It seems that the worst person in American public life — an elderly gentleman who simply refuses to get off the stage, especially now that he’s back in the good graces of his liberal admirers in the media — is up to his old tricks. On a visit to Munich this weekend, John McCain criticized President Trump, praised German Chancellor Angela Merkel, and generally trampled all over the old adage that politics ends at the water’s edge.

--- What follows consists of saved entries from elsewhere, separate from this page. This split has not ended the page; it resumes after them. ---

Relaxed surfaces of Mg4Zr (C2/m)

Miller indices refer to the conventional cell with roughly a = 27.4 Å, b = 3.2 Å, c = 7.5 Å, beta = 137.0°. A slab's termination, or an adsorbate's site, needn't be the most stable one. Unless it was free, the lattice is the bulk crystal's, which may come from another functional.

A (40-1) slab (16 Mg and 4 Zr atoms), relaxed in r2SCAN:
20
Lattice="3.1403 0 0 1.5702 10.6436 0 0 0 27.4424" pbc="T T F"
Mg 1.57 3.429 7.607
Mg 3.14 6.049 7.78
Mg 3.14 8.993 8.893
Mg 3.14 1.07 9.088
Zr 3.14 4.039 10.277
Zr 1.57 6.583 10.385
Mg 1.57 9.575 11.585
Mg 1.57 1.68 11.795
Mg 1.57 4.695 12.948
Mg 3.14 7.397 13.163
Mg 3.14 10.377 14.279
Mg 3.14 2.437 14.494
Mg 3.14 5.452 15.647
Mg 1.57 8.2 15.857
Zr 3.14 0.549 17.057
Zr 1.57 3.092 17.165
Mg 1.57 6.061 18.354
Mg 3.14 8.782 18.549
Mg 1.57 1.083 19.662
Mg 3.14 3.702 19.835

A (40-1) slab with H added as an adsorbate (1 H, 32 Mg and 8 Zr atoms), relaxed in r2SCAN with the first 28 atoms held:
41
Lattice="6.2806 0 0 1.5702 10.6436 0 0 0 27.4424" pbc="T T F"
Mg 1.57 3.429 6.357
Mg 4.71 3.429 6.357
Mg 3.14 6.049 6.53
Mg 6.281 6.049 6.53
Mg 3.14 8.993 7.643
Mg 6.281 8.993 7.643
Mg 3.14 1.07 7.838
Mg 6.281 1.07 7.838
Zr 3.14 4.039 9.027
Zr 6.281 4.039 9.027
Zr 1.57 6.583 9.135
Zr 4.71 6.583 9.135
Mg 1.57 9.575 10.335
Mg 4.71 9.575 10.335
Mg 1.57 1.68 10.545
Mg 4.71 1.68 10.545
Mg 1.57 4.695 11.698
Mg 4.71 4.695 11.698
Mg 3.14 7.397 11.913
Mg 6.281 7.397 11.913
Mg 3.14 10.377 13.029
Mg 6.281 10.377 13.029
Mg 3.14 2.437 13.244
Mg 6.281 2.437 13.244
Mg 3.14 5.452 14.397
Mg 6.281 5.452 14.397
Mg 1.57 8.2 14.607
Mg 4.71 8.2 14.607
Zr 3.142 0.535 15.757
Zr 6.281 0.556 15.901
Zr 1.594 3.079 15.874
Zr 4.688 3.08 15.871
Mg 1.572 6.036 17.104
Mg 4.709 6.038 17.106
Mg 3.147 8.761 17.297
Mg 6.275 8.763 17.295
Mg 1.63 1.047 18.457
Mg 4.655 1.049 18.456
Mg 6.281 3.664 18.452
Mg 3.142 3.574 18.553
H 3.142 1.739 19.561

A (40-1) slab with H added as an adsorbate (1 H, 32 Mg and 8 Zr atoms), relaxed in r2SCAN with the first 28 atoms held:
41
Lattice="6.2806 0 0 1.5702 10.6436 0 0 0 27.4424" pbc="T T F"
Mg 1.57 3.429 6.357
Mg 4.71 3.429 6.357
Mg 3.14 6.049 6.53
Mg 6.281 6.049 6.53
Mg 3.14 8.993 7.643
Mg 6.281 8.993 7.643
Mg 3.14 1.07 7.838
Mg 6.281 1.07 7.838
Zr 3.14 4.039 9.027
Zr 6.281 4.039 9.027
Zr 1.57 6.583 9.135
Zr 4.71 6.583 9.135
Mg 1.57 9.575 10.335
Mg 4.71 9.575 10.335
Mg 1.57 1.68 10.545
Mg 4.71 1.68 10.545
Mg 1.57 4.695 11.698
Mg 4.71 4.695 11.698
Mg 3.14 7.397 11.913
Mg 6.281 7.397 11.913
Mg 3.14 10.377 13.029
Mg 6.281 10.377 13.029
Mg 3.14 2.437 13.244
Mg 6.281 2.437 13.244
Mg 3.14 5.452 14.397
Mg 6.281 5.452 14.397
Mg 1.57 8.2 14.607
Mg 4.71 8.2 14.607
Zr 3.135 0.548 15.836
Zr 6.288 0.545 15.838
Zr 1.571 3.1 15.756
Zr 4.712 3.085 16.018
Mg 1.571 6.001 17.085
Mg 4.709 6.059 17.145
Mg 6.283 8.733 17.279
Mg 3.14 8.771 17.314
Mg 4.713 0.978 18.381
Mg 1.572 1.078 18.409
Mg 3.078 3.629 18.56
Mg 6.346 3.63 18.559
H 1.571 2.734 19.599

A (40-1) slab with H added as an adsorbate (1 H, 32 Mg and 8 Zr atoms), relaxed in r2SCAN with the first 28 atoms held:
41
Lattice="6.2806 0 0 1.5702 10.6436 0 0 0 27.4424" pbc="T T F"
Mg 1.57 3.429 6.357
Mg 4.71 3.429 6.357
Mg 3.14 6.049 6.53
Mg 6.281 6.049 6.53
Mg 3.14 8.993 7.643
Mg 6.281 8.993 7.643
Mg 3.14 1.07 7.838
Mg 6.281 1.07 7.838
Zr 3.14 4.039 9.027
Zr 6.281 4.039 9.027
Zr 1.57 6.583 9.135
Zr 4.71 6.583 9.135
Mg 1.57 9.575 10.335
Mg 4.71 9.575 10.335
Mg 1.57 1.68 10.545
Mg 4.71 1.68 10.545
Mg 1.57 4.695 11.698
Mg 4.71 4.695 11.698
Mg 3.14 7.397 11.913
Mg 6.281 7.397 11.913
Mg 3.14 10.377 13.029
Mg 6.281 10.377 13.029
Mg 3.14 2.437 13.244
Mg 6.281 2.437 13.244
Mg 3.14 5.452 14.397
Mg 6.281 5.452 14.397
Mg 1.57 8.2 14.607
Mg 4.71 8.2 14.607
Zr 3.14 0.549 15.779
Zr 6.282 0.518 15.949
Zr 1.569 3.087 15.91
Zr 4.715 3.082 15.903
Mg 4.707 6.033 17.092
Mg 1.569 6.053 17.101
Mg 3.174 8.758 17.257
Mg 6.245 8.76 17.252
H 1.571 10.6 17.953
Mg 1.63 1.114 18.423
Mg 4.645 1.112 18.421
Mg 3.138 3.714 18.596
Mg 6.277 3.685 18.587

A (40-1) slab with S added as an adsorbate (32 Mg, 1 S and 8 Zr atoms), relaxed in r2SCAN with the first 28 atoms held:
41
Lattice="6.2806 0 0 1.5702 10.6436 0 0 0 27.4424" pbc="T T F"
Mg 1.57 3.429 6.357
Mg 4.71 3.429 6.357
Mg 3.14 6.049 6.53
Mg 6.281 6.049 6.53
Mg 3.14 8.993 7.643
Mg 6.281 8.993 7.643
Mg 3.14 1.07 7.838
Mg 6.281 1.07 7.838
Zr 3.14 4.039 9.027
Zr 6.281 4.039 9.027
Zr 1.57 6.583 9.135
Zr 4.71 6.583 9.135
Mg 1.57 9.575 10.335
Mg 4.71 9.575 10.335
Mg 1.57 1.68 10.545
Mg 4.71 1.68 10.545
Mg 1.57 4.695 11.698
Mg 4.71 4.695 11.698
Mg 3.14 7.397 11.913
Mg 6.281 7.397 11.913
Mg 3.14 10.377 13.029
Mg 6.281 10.377 13.029
Mg 3.14 2.437 13.244
Mg 6.281 2.437 13.244
Mg 3.14 5.452 14.397
Mg 6.281 5.452 14.397
Mg 1.57 8.2 14.607
Mg 4.71 8.2 14.607
Zr 3.14 0.546 15.809
Zr 6.287 0.545 15.813
Zr 1.574 3.094 15.823
Zr 4.713 3.098 16.072
Mg 1.571 6.024 17.038
Mg 4.709 6.076 17.134
Mg 6.283 8.75 17.282
Mg 3.138 8.777 17.302
Mg 4.713 1.021 18.331
Mg 1.573 1.078 18.421
Mg 3.107 3.725 18.678
Mg 6.316 3.725 18.676
S 1.571 2.69 20.24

But then, McCain has never let niceties like manners, party loyalty, or just plain human decency knock him off his largely imaginary moral high horse. Regrettably returned to office last year by the foolish voters of Arizona, McCain has another six years of stabbing his ostensible allies in the back while busily trying to drag the United States into another purposeless war with just about any country you can think of. It would take Sigmund Freud to figure out McCain’s particular pathology, a combination of arrogance, privilege, guilt and political impotence that ill serves the country he claims to love.
Finally, one of his colleagues in the Senate has had the guts to call him out:
Sen. Rand Paul, R-Ky., on Sunday warned against taking seriously comments his Senate colleague John McCain of Arizona made on Saturday, in which the Arizona lawmaker compared President Trump’s actions toward the press to “how dictators get started.”

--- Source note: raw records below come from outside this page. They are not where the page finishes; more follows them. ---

Relaxed structures: Fm-3m Al(111) on R-3c ZnCO3(10-14)

10 cells of Al(111) on 2 of ZnCO3(10-14), with [1-21] along [1-210]; the film is strained by +3.8% and −4.6% in the plane and +0.8% along its normal. The learned potential PET-MAD placed the film on the substrate, for up to three pairs of terminations. DFT then relaxed up to 6 Å on each side of the interface, with the rest of the substrate held and the rest of the film rigid, and the same atoms of each slab alone.

The interface (Al60C28O84Zn28), relaxed in r2SCAN+rVV10:
200
Lattice="4.6472 0 0 0 14.5903 0 0 0 46.08" pbc="T T F"
O 3.051 1.398 7.027
O 1.591 5.046 7.028
O 3.051 8.693 7.027
O 1.591 12.341 7.028
O 1.088 2.249 7.647
O 3.556 5.897 7.645
O 1.088 9.544 7.647
O 3.556 13.192 7.645
C 2.387 2.235 7.694
C 2.257 5.883 7.693
C 2.387 9.53 7.694
C 2.257 13.178 7.693
Zn 4.599 0.435 7.861
Zn 0.043 4.083 7.861
Zn 4.599 7.73 7.861
Zn 0.043 11.378 7.861
O 2.987 3.118 8.458
O 1.656 6.766 8.458
O 2.987 10.413 8.458
O 1.656 14.062 8.458
O 3.984 0.772 9.787
O 0.662 4.419 9.785
O 3.984 8.067 9.787
O 0.662 11.714 9.785
O 1.275 1.609 10.475
C 4.639 1.608 10.509
Zn 2.344 3.419 10.467
C 0.007 5.255 10.509
O 3.372 5.256 10.474
Zn 2.301 7.067 10.468
O 1.275 8.904 10.475
C 4.639 8.903 10.509
Zn 2.344 10.714 10.467
C 0.007 12.55 10.509
O 3.372 12.552 10.474
Zn 2.301 14.362 10.468
O 4.005 2.437 11.253
O 0.641 6.084 11.253
O 4.005 9.732 11.253
O 0.641 13.379 11.253
O 2.968 0.103 12.467
O 1.679 3.751 12.467
O 2.968 7.399 12.467
O 1.679 11.046 12.467
O 1.034 0.925 13.224
C 2.324 0.925 13.224
Zn 0 2.749 13.224
C 2.324 4.572 13.224
O 3.613 4.572 13.224
Zn 0 6.396 13.224
O 1.034 8.22 13.224
C 2.324 8.22 13.224
Zn 0 10.044 13.224
C 2.324 11.868 13.224
O 3.613 11.868 13.224
Zn 0 13.691 13.224
O 2.968 1.746 13.981
O 1.679 5.394 13.981
O 2.968 9.041 13.981
O 1.679 12.689 13.981
O 0.645 3.064 15.194
O 4.003 6.711 15.194
O 0.645 10.359 15.194
O 4.003 14.007 15.194
C 0 0.238 15.95
O 1.29 0.238 15.95
Zn 2.324 2.062 15.95
C 0 3.885 15.95
O 3.358 3.885 15.95
Zn 2.324 5.709 15.95
C 0 7.533 15.95
O 1.29 7.533 15.95
Zn 2.324 9.357 15.95
C 0 11.18 15.95
O 3.358 11.18 15.95
Zn 2.324 13.004 15.95
O 4.003 1.059 16.707
O 0.645 4.707 16.707
O 4.003 8.354 16.707
O 0.645 12.002 16.707
O 1.679 2.377 17.92
O 2.968 6.024 17.92
O 1.679 9.672 17.92
O 2.968 13.319 17.92
Zn 0 1.374 18.677
C 2.324 3.198 18.677
O 3.613 3.198 18.677
Zn 0 5.022 18.677
O 1.034 6.846 18.677
C 2.324 6.846 18.677
Zn 0 8.669 18.677
C 2.324 10.493 18.677
O 3.613 10.493 18.677
Zn 0 12.317 18.677
O 1.034 14.141 18.677
C 2.324 14.141 18.677
O 2.968 0.372 19.433
O 1.679 4.02 19.433
O 2.968 7.667 19.433
O 1.679 11.315 19.433
O 0.635 8.953 20.643
O 3.991 12.615 20.614
O 0.629 1.71 20.67
O 3.994 5.326 20.686
Zn 2.301 0.758 21.364
C 4.646 6.127 21.437
Zn 2.322 7.956 21.396
O 3.361 9.782 21.406
C 4.644 9.789 21.378
Zn 2.321 11.642 21.374
C 4.625 13.45 21.356
O 1.257 13.462 21.399
O 3.367 2.535 21.456
C 0.018 2.55 21.45
Zn 2.326 4.295 21.516
O 1.284 6.131 21.462
O 0.651 10.63 22.097
O 3.951 14.274 22.076
O 0.655 3.359 22.183
O 3.996 6.966 22.177
O 2.955 11.935 23.344
O 1.579 0.948 23.356
O 1.741 8.304 23.393
O 3.012 4.652 23.636
Zn 0.051 7.399 24.031
Zn 0.01 10.988 24.007
Zn 4.574 14.566 23.981
C 2.308 9.208 24.135
C 2.335 12.802 24.085
C 2.175 1.664 24.237
O 3.446 1.774 24.213
O 3.605 9.204 24.221
O 1.04 12.779 24.157
C 2.433 5.577 24.309
O 1.18 5.696 24.337
O 1.635 10.064 24.772
O 2.982 13.658 24.75
Zn 4.302 3.6 24.939
O 3.2 6.406 25.018
O 1.454 2.251 25.142
Al 3.49 6.478 26.96
Al 1.366 2.045 27.082
Al 3.628 3.578 27.404
Al 1.293 10.82 27.421
Al 3.668 0.615 27.493
Al 1.241 5.037 27.498
Al 1.194 7.866 27.482
Al 3.581 9.342 27.459
Al 3.632 12.243 27.453
Al 1.321 13.742 27.459
Al 0.611 0.635 29.727
Al 2.911 2.075 29.716
Al 0.604 3.499 29.662
Al 2.931 5.001 29.702
Al 2.923 7.854 29.702
Al 0.589 9.341 29.733
Al 2.912 10.81 29.743
Al 0.596 12.266 29.738
Al 2.927 13.749 29.749
Al 0.581 6.44 29.765
Al 2.206 0.6 32.044
Al 4.53 2.059 32.044
Al 2.206 3.518 32.044
Al 4.53 4.977 32.044
Al 2.206 6.436 32.044
Al 4.53 7.895 32.044
Al 2.206 9.354 32.044
Al 4.53 10.813 32.044
Al 2.206 12.272 32.044
Al 4.53 13.731 32.044
Al 3.755 0.6 34.358
Al 1.432 2.059 34.358
Al 3.755 3.518 34.358
Al 1.432 4.977 34.358
Al 3.755 6.436 34.358
Al 1.432 7.895 34.358
Al 3.755 9.354 34.358
Al 1.432 10.813 34.358
Al 3.755 12.272 34.358
Al 1.432 13.731 34.358
Al 0.715 0.595 36.662
Al 3.038 2.054 36.662
Al 0.715 3.513 36.662
Al 3.038 4.972 36.662
Al 0.715 6.431 36.662
Al 3.038 7.89 36.662
Al 0.715 9.349 36.662
Al 3.038 10.809 36.662
Al 0.715 12.268 36.662
Al 3.038 13.727 36.662
Al 2.29 0.591 38.989
Al 4.613 2.05 38.989
Al 2.29 3.509 38.989
Al 4.613 4.968 38.989
Al 2.29 6.427 38.989
Al 4.613 7.886 38.989
Al 2.29 9.345 38.989
Al 4.613 10.804 38.989
Al 2.29 12.263 38.989
Al 4.613 13.722 38.989

The strained slab of Fm-3m Al(111) alone (Al60), relaxed in r2SCAN+rVV10:
60
Lattice="4.6472 0 0 0 14.5903 0 0 0 25.6" pbc="T T F"
Al 3.574 0.512 7.017
Al 1.25 1.971 7.017
Al 3.574 3.43 7.017
Al 1.25 4.889 7.017
Al 3.574 6.348 7.017
Al 1.25 7.807 7.017
Al 3.574 9.266 7.017
Al 1.25 10.725 7.017
Al 3.574 12.184 7.017
Al 1.25 13.643 7.017
Al 0.529 0.512 9.325
Al 2.853 1.971 9.325
Al 0.529 3.43 9.325
Al 2.853 4.889 9.325
Al 0.529 6.348 9.325
Al 2.853 7.807 9.325
Al 0.529 9.266 9.325
Al 2.853 10.725 9.325
Al 0.529 12.184 9.325
Al 2.853 13.643 9.325
Al 2.128 0.511 11.642
Al 4.452 1.97 11.642
Al 2.128 3.429 11.642
Al 4.452 4.888 11.642
Al 2.128 6.347 11.642
Al 4.452 7.806 11.642
Al 2.128 9.265 11.642
Al 4.452 10.724 11.642
Al 2.128 12.183 11.642
Al 4.452 13.642 11.642
Al 3.677 0.511 13.956
Al 1.354 1.97 13.956
Al 3.677 3.429 13.956
Al 1.354 4.888 13.956
Al 3.677 6.347 13.956
Al 1.354 7.806 13.956
Al 3.677 9.265 13.956
Al 1.354 10.724 13.956
Al 3.677 12.183 13.956
Al 1.354 13.642 13.956
Al 0.637 0.506 16.26
Al 2.96 1.965 16.26
Al 0.637 3.424 16.26
Al 2.96 4.883 16.26
Al 0.637 6.342 16.26
Al 2.96 7.801 16.26
Al 0.637 9.26 16.26
Al 2.96 10.719 16.26
Al 0.637 12.178 16.26
Al 2.96 13.637 16.26
Al 2.212 0.501 18.587
Al 4.535 1.96 18.587
Al 2.212 3.419 18.587
Al 4.535 4.878 18.587
Al 2.212 6.337 18.587
Al 4.535 7.796 18.587
Al 2.212 9.255 18.587
Al 4.535 10.714 18.587
Al 2.212 12.174 18.587
Al 4.535 13.633 18.587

“The thing is, I don’t agree with his analysis and applying that to the president,” Paul told Jon Karl, guest host of ABC’s “This Week.” “Everything that [McCain] says about the president is colored by his own personal dispute he’s got running with President Trump and it should be taken with a grain of salt, because John McCain’s the guy that’s advocated for war everywhere. He would bankrupt the nation.”
Paul, known for his non-interventionist foreign policy, also expressed relief that the 2008 Republican presidential nominee did not have a chance to act on his views as a commander in chief. “And actually, we’re very lucky John McCain’s not in charge because I think we would be in perpetual war,” Paul said.

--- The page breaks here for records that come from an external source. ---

Relaxed structures: GaBAs2

Biaxial strain was applied to GaBAs2 in the (0001) plane. Positive strain is tensile. Indices refer to the conventional cell of the ordered crystal (R3m). On the cubic axes of the simpler crystal in which B and Ga aren't told apart, (0001) is of the type {111}. The atoms and the rest of the lattice relaxed, so that the only stress is the imposed one.

GaBAs2 (R3m), relaxed in revPBE (GPAW):
{"group": "R3m", "cell": {"a": 3.76, "c": 18.765}, "sites": [["As", "3a", 0, 0, 0.3662], ["As", "3a", 0, 0, 0.8866], ["B", "3a", 0, 0, 0.998], ["Ga", "3a", 0, 0, 0.4992]]}

GaBAs2 (R3m), relaxed in LAK (VASP):
{"group": "R3m", "cell": {"a": 3.744, "c": 18.643}, "sites": [["As", "3a", 0, 0, 0.3667], ["As", "3a", 0, 0, 0.8859], ["B", "3a", 0, 0, 0.9978], ["Ga", "3a", 0, 0, 0.4996]]}

GaBAs2 (R3m), relaxed in PBE+D4 (CP2K):
{"group": "R3m", "cell": {"a": 3.694, "c": 18.444}, "sites": [["As", "3a", 0, 0, 0.3665], ["As", "3a", 0, 0, 0.8864], ["B", "3a", 0, 0, 0.9984], ["Ga", "3a", 0, 0, 0.4987]]}

GaBAs2 (R3m), -0.75% biaxial strain in the (0001) plane, relaxed in r2SCAN (VASP):
{"group": "R3m", "cell": {"a": 3.669, "c": 18.447}, "sites": [["As", "3a", 0, 0, 0.3669], ["As", "3a", 0, 0, 0.886], ["B", "3a", 0, 0, 0.9982], ["Ga", "3a", 0, 0, 0.4989]]}

GaBAs2 (R3m), -0.75% biaxial strain in the (0001) plane, relaxed in PBEsol (Quantum ESPRESSO):
{"group": "R3m", "cell": {"a": 3.653, "c": 18.447}, "sites": [["As", "3a", 0, 0, 0.3665], ["As", "3a", 0, 0, 0.8865], ["B", "3a", 0, 0, 0.9985], ["Ga", "3a", 0, 0, 0.4984]]}

GaBAs2 (R3m), -0.75% biaxial strain in the (0001) plane, relaxed in revPBE (GPAW):
{"group": "R3m", "cell": {"a": 3.732, "c": 18.814}, "sites": [["As", "3a", 0, 0, 0.113], ["As", "3a", 0, 0, 0.6338], ["B", "3a", 0, 0, 0.002], ["Ga", "3a", 0, 0, 0.5012]]}

GaBAs2 (R3m), -0.75% biaxial strain in the (0001) plane, relaxed in LAK (VASP):
{"group": "R3m", "cell": {"a": 3.716, "c": 18.688}, "sites": [["As", "3a", 0, 0, 0.3667], ["As", "3a", 0, 0, 0.8862], ["B", "3a", 0, 0, 0.9979], ["Ga", "3a", 0, 0, 0.4992]]}

GaBAs2 (R3m), -0.75% biaxial strain in the (0001) plane, relaxed in PBE+D4 (CP2K):
{"group": "R3m", "cell": {"a": 3.666, "c": 18.493}, "sites": [["As", "3a", 0, 0, 0.1133], ["As", "3a", 0, 0, 0.6335], ["B", "3a", 0, 0, 0.0016], ["Ga", "3a", 0, 0, 0.5016]]}

GaBAs2 (R3m), -1.5% biaxial strain in the (0001) plane, relaxed in r2SCAN (VASP):
{"group": "R3m", "cell": {"a": 3.641, "c": 18.494}, "sites": [["As", "3a", 0, 0, 0.1137], ["As", "3a", 0, 0, 0.6331], ["B", "3a", 0, 0, 0.0018], ["Ga", "3a", 0, 0, 0.5015]]}

GaBAs2 (R3m), -1.5% biaxial strain in the (0001) plane, relaxed in PBEsol (Quantum ESPRESSO):
{"group": "R3m", "cell": {"a": 3.625, "c": 18.503}, "sites": [["As", "3a", 0, 0, 0.3666], ["As", "3a", 0, 0, 0.8869], ["B", "3a", 0, 0, 0.9985], ["Ga", "3a", 0, 0, 0.498]]}

GaBAs2 (R3m), -1.5% biaxial strain in the (0001) plane, relaxed in revPBE (GPAW):
{"group": "R3m", "cell": {"a": 3.704, "c": 18.864}, "sites": [["As", "3a", 0, 0, 0.3662], ["As", "3a", 0, 0, 0.8873], ["B", "3a", 0, 0, 0.998], ["Ga", "3a", 0, 0, 0.4984]]}

GaBAs2 (R3m), -1.5% biaxial strain in the (0001) plane, relaxed in LAK (VASP):
{"group": "R3m", "cell": {"a": 3.688, "c": 18.736}, "sites": [["As", "3a", 0, 0, 0.1135], ["As", "3a", 0, 0, 0.6333], ["B", "3a", 0, 0, 0.0021], ["Ga", "3a", 0, 0, 0.5012]]}

GaBAs2 (R3m), -1.5% biaxial strain in the (0001) plane, relaxed in PBE+D4 (CP2K):
{"group": "R3m", "cell": {"a": 3.638, "c": 18.539}, "sites": [["As", "3a", 0, 0, 0.3665], ["As", "3a", 0, 0, 0.887], ["B", "3a", 0, 0, 0.9983], ["Ga", "3a", 0, 0, 0.4982]]}

GaBAs2 (R3m), -2.25% biaxial strain in the (0001) plane, relaxed in r2SCAN (VASP):
{"group": "R3m", "cell": {"a": 3.613, "c": 18.545}, "sites": [["As", "3a", 0, 0, 0.367], ["As", "3a", 0, 0, 0.8867], ["B", "3a", 0, 0, 0.9982], ["Ga", "3a", 0, 0, 0.4981]]}

GaBAs2 (R3m), -2.25% biaxial strain in the (0001) plane, relaxed in PBEsol (Quantum ESPRESSO):
{"group": "R3m", "cell": {"a": 3.598, "c": 18.576}, "sites": [["As", "3a", 0, 0, 0.1126], ["As", "3a", 0, 0, 0.6334], ["B", "3a", 0, 0, 0.0015], ["Ga", "3a", 0, 0, 0.5025]]}

GaBAs2 (R3m), -2.25% biaxial strain in the (0001) plane, relaxed in revPBE (GPAW):
{"group": "R3m", "cell": {"a": 3.676, "c": 18.914}, "sites": [["As", "3a", 0, 0, 0.1124], ["As", "3a", 0, 0, 0.6337], ["B", "3a", 0, 0, 0.0019], ["Ga", "3a", 0, 0, 0.502]]}

GaBAs2 (R3m), -2.25% biaxial strain in the (0001) plane, relaxed in LAK (VASP):
{"group": "R3m", "cell": {"a": 3.66, "c": 18.78}, "sites": [["As", "3a", 0, 0, 0.1132], ["As", "3a", 0, 0, 0.6333], ["B", "3a", 0, 0, 0.0021], ["Ga", "3a", 0, 0, 0.5015]]}

GaBAs2 (R3m), -2.25% biaxial strain in the (0001) plane, relaxed in PBE+D4 (CP2K):
{"group": "R3m", "cell": {"a": 3.61, "c": 18.589}, "sites": [["As", "3a", 0, 0, 0.1126], ["As", "3a", 0, 0, 0.6335], ["B", "3a", 0, 0, 0.0017], ["Ga", "3a", 0, 0, 0.5022]]}

GaBAs2 (R3m), -2.25% biaxial strain in the (0001) plane, other dimensions held, relaxed in r2SCAN (VASP):
{"group": "R3m", "cell": {"a": 3.613, "c": 18.402}, "sites": [["As", "3a", 0, 0, 0.3669], ["As", "3a", 0, 0, 0.8865], ["B", "3a", 0, 0, 0.9984], ["Ga", "3a", 0, 0, 0.4982]]}

GaBAs2 (R3m), -2.25% biaxial strain in the (0001) plane, other dimensions held, relaxed in PBEsol (Quantum ESPRESSO):
{"group": "R3m", "cell": {"a": 3.598, "c": 18.394}, "sites": [["As", "3a", 0, 0, 0.1129], ["As", "3a", 0, 0, 0.6334], ["B", "3a", 0, 0, 0.0013], ["Ga", "3a", 0, 0, 0.5024]]}

GaBAs2 (R3m), -2.25% biaxial strain in the (0001) plane, other dimensions held, relaxed in revPBE (GPAW):
{"group": "R3m", "cell": {"a": 3.676, "c": 18.765}, "sites": [["As", "3a", 0, 0, 0.1126], ["As", "3a", 0, 0, 0.6338], ["B", "3a", 0, 0, 0.0017], ["Ga", "3a", 0, 0, 0.5019]]}

GaBAs2 (R3m), -2.25% biaxial strain in the (0001) plane, other dimensions held, relaxed in LAK (VASP):
{"group": "R3m", "cell": {"a": 3.66, "c": 18.644}, "sites": [["As", "3a", 0, 0, 0.1133], ["As", "3a", 0, 0, 0.6333], ["B", "3a", 0, 0, 0.0019], ["Ga", "3a", 0, 0, 0.5015]]}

As if we’re not already, one might observe. Everywhere McCain goes, trouble seems to follow; his latest run of destabilization includes meddling in Egypt, Libya and Syria, all of which ended in death and disaster. Now he’s itching to mix it up with Russia over the Ukraine and Crimea — a sure-fire losing battle, since the Russians will never return Crimea and will gobble up as much of the Ukraine as they like, and there’s not a damn thing anybody will or should do about it.
So good for Sen. Paul. More of his colleagues on the Republican side — McCain still is nominally a Republican, isn’t he? — need to do the same, and even more bluntly. McCain has transcended simply being an embarrassing fool: he’s now a dangerous fool as well.